### TASK DESCRIPTION:
Using the listing below, copy exactly the lines from the one containing "Calculations on In8S3Se3Te2" to the one containing "Calculations on Nb2P4Si4TaW", both lines included, and no others.

*** Opening of INFORMATION ***

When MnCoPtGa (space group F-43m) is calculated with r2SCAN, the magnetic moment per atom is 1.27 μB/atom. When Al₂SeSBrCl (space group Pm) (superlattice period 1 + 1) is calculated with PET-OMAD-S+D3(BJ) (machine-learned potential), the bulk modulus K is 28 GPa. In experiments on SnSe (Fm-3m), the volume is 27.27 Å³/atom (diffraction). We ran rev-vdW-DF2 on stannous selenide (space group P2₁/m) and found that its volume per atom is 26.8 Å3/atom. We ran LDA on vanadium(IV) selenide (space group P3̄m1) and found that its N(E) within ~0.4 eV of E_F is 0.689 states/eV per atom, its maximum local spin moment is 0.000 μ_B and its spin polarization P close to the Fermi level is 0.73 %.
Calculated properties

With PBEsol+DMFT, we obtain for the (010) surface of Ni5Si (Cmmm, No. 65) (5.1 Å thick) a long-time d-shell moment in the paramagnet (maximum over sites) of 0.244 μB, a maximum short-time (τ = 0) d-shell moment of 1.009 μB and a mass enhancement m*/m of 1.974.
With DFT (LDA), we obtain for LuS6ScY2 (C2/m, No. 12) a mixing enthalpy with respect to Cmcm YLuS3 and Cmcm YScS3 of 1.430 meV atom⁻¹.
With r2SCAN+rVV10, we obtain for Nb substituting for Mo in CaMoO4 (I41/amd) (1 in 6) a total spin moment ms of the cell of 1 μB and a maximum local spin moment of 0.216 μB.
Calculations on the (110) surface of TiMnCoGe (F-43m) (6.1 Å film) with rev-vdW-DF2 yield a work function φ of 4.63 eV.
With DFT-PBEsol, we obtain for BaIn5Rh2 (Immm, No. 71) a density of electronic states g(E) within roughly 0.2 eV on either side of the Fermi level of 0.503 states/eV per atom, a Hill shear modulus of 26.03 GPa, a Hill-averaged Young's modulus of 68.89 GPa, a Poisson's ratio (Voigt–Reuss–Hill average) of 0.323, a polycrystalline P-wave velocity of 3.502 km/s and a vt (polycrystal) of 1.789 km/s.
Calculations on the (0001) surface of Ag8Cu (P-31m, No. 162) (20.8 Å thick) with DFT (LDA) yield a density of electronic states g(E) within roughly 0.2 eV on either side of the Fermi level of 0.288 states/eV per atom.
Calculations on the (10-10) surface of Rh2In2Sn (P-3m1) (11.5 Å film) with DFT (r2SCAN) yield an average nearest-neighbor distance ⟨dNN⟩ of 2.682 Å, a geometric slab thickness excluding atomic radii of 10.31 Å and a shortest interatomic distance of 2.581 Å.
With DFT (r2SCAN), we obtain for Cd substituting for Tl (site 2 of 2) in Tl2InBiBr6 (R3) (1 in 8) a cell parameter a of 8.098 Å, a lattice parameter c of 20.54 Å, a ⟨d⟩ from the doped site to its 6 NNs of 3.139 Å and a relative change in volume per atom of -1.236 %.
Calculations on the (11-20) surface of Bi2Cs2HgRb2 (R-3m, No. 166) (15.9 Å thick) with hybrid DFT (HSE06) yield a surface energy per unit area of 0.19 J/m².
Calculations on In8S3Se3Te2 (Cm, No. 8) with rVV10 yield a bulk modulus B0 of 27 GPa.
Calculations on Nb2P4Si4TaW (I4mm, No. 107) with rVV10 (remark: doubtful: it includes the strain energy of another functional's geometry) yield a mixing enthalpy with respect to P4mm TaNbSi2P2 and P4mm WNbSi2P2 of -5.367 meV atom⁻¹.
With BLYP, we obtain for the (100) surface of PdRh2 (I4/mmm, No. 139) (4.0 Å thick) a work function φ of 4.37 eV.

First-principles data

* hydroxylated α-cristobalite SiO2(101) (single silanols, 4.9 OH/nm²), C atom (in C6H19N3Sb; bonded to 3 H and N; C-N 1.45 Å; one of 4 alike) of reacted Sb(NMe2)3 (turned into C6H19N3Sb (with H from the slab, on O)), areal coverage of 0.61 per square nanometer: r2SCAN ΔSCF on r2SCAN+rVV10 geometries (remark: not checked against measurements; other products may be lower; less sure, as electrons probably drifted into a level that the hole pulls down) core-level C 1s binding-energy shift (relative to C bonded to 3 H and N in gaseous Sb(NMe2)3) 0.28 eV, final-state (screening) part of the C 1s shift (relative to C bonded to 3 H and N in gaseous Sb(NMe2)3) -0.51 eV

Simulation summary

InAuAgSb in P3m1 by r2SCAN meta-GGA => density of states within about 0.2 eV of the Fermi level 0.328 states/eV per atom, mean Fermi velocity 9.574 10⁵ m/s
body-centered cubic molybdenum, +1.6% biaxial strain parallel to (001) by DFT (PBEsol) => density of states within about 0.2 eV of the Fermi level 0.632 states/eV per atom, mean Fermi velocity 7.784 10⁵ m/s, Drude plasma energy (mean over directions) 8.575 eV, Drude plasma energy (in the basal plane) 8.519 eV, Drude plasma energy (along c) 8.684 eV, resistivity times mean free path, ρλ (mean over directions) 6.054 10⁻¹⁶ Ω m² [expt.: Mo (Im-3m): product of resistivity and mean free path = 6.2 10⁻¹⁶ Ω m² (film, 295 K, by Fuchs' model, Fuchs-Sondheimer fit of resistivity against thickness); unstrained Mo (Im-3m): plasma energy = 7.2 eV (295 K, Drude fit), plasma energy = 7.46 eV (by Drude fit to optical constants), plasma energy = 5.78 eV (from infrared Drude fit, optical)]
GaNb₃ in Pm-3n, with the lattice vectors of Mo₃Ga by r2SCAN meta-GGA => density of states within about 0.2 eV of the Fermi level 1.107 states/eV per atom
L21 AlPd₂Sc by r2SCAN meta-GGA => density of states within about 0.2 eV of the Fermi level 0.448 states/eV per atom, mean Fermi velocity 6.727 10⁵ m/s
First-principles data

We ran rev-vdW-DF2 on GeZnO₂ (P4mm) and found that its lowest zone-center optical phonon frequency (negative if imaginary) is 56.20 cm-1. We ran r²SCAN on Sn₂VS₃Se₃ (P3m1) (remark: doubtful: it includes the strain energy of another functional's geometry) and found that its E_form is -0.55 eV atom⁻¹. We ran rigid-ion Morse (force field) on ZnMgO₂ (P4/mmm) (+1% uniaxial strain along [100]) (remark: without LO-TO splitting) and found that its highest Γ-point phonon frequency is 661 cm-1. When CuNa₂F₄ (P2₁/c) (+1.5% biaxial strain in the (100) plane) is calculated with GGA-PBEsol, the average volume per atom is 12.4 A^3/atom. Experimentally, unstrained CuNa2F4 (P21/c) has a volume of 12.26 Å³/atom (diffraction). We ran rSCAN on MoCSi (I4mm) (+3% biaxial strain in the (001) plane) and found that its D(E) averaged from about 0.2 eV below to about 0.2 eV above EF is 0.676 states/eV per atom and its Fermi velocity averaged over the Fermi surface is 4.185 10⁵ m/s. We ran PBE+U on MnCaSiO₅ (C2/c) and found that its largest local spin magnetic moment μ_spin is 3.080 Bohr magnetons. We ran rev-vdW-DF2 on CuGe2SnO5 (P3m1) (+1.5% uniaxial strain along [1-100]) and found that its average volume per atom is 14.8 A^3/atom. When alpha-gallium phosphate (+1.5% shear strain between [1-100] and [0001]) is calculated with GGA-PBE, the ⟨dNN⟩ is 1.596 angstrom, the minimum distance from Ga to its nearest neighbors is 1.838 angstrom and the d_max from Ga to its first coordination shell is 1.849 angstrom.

*** Close of INFORMATION ***
*** Opening of INFORMATION ***

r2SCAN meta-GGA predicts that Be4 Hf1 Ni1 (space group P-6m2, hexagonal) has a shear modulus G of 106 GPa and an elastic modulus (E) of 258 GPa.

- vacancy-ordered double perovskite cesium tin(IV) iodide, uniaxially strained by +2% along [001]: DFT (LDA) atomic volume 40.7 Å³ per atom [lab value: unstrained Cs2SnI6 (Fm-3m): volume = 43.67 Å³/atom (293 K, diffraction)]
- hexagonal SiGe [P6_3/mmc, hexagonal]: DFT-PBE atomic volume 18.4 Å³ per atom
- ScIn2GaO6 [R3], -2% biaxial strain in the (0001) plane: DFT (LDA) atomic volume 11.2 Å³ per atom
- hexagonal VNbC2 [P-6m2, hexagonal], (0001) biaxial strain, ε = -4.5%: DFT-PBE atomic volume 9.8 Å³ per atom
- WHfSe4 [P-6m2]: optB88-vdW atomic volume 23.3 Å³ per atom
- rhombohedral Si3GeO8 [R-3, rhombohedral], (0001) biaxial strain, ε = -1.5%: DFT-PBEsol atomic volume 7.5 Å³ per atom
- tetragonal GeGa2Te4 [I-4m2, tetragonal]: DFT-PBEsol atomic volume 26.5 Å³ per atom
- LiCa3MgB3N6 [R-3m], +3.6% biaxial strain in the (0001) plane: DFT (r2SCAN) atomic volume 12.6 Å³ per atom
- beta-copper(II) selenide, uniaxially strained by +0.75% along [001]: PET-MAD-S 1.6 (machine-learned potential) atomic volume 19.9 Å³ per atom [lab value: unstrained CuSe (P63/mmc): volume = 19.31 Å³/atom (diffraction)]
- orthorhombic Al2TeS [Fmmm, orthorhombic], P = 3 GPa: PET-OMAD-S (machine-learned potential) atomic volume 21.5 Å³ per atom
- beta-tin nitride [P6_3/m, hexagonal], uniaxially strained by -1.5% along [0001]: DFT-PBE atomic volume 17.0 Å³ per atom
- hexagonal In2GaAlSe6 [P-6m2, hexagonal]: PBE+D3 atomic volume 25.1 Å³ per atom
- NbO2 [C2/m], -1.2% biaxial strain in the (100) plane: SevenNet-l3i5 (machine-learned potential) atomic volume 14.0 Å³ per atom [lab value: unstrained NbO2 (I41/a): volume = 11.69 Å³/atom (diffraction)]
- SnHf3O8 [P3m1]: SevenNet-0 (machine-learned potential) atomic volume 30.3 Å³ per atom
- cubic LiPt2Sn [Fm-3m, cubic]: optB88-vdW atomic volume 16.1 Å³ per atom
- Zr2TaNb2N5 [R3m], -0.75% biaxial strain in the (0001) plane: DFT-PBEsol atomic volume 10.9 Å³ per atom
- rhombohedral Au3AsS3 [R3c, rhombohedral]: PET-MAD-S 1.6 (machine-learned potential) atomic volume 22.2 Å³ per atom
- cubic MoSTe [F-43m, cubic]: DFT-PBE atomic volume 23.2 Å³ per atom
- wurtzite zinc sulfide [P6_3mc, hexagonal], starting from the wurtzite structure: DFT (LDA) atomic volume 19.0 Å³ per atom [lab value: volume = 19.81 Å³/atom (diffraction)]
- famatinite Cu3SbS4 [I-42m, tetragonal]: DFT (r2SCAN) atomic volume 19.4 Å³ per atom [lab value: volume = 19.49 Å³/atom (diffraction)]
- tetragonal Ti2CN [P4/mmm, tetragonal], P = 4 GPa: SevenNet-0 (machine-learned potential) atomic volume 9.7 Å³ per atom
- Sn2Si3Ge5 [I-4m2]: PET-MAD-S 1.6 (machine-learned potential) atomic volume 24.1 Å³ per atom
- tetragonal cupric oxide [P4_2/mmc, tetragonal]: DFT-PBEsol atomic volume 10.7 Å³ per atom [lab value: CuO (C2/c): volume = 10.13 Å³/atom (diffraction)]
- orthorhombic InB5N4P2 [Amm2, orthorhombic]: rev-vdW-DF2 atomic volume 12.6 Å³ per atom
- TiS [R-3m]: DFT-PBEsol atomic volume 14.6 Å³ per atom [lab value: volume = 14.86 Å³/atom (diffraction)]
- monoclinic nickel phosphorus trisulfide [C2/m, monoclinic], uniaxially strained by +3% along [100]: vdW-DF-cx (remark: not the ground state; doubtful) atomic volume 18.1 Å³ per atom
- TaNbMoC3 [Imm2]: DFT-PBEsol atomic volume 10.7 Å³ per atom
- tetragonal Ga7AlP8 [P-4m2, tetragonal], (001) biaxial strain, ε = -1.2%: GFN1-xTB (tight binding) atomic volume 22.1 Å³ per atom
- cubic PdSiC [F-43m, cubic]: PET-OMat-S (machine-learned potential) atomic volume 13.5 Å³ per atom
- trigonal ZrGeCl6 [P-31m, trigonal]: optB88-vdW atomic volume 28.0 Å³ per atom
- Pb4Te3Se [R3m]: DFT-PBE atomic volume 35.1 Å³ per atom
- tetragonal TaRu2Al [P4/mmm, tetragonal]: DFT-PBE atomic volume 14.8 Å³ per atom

*** Close of INFORMATION ***

### TASK ANSWER:
Calculations on In8S3Se3Te2 (Cm, No. 8) with rVV10 yield a bulk modulus B0 of 27 GPa.
Calculations on Nb2P4Si4TaW (I4mm, No. 107) with rVV10 (remark: doubtful: it includes the strain energy of another functional's geometry) yield a mixing enthalpy with respect to P4mm TaNbSi2P2 and P4mm WNbSi2P2 of -5.367 meV atom⁻¹.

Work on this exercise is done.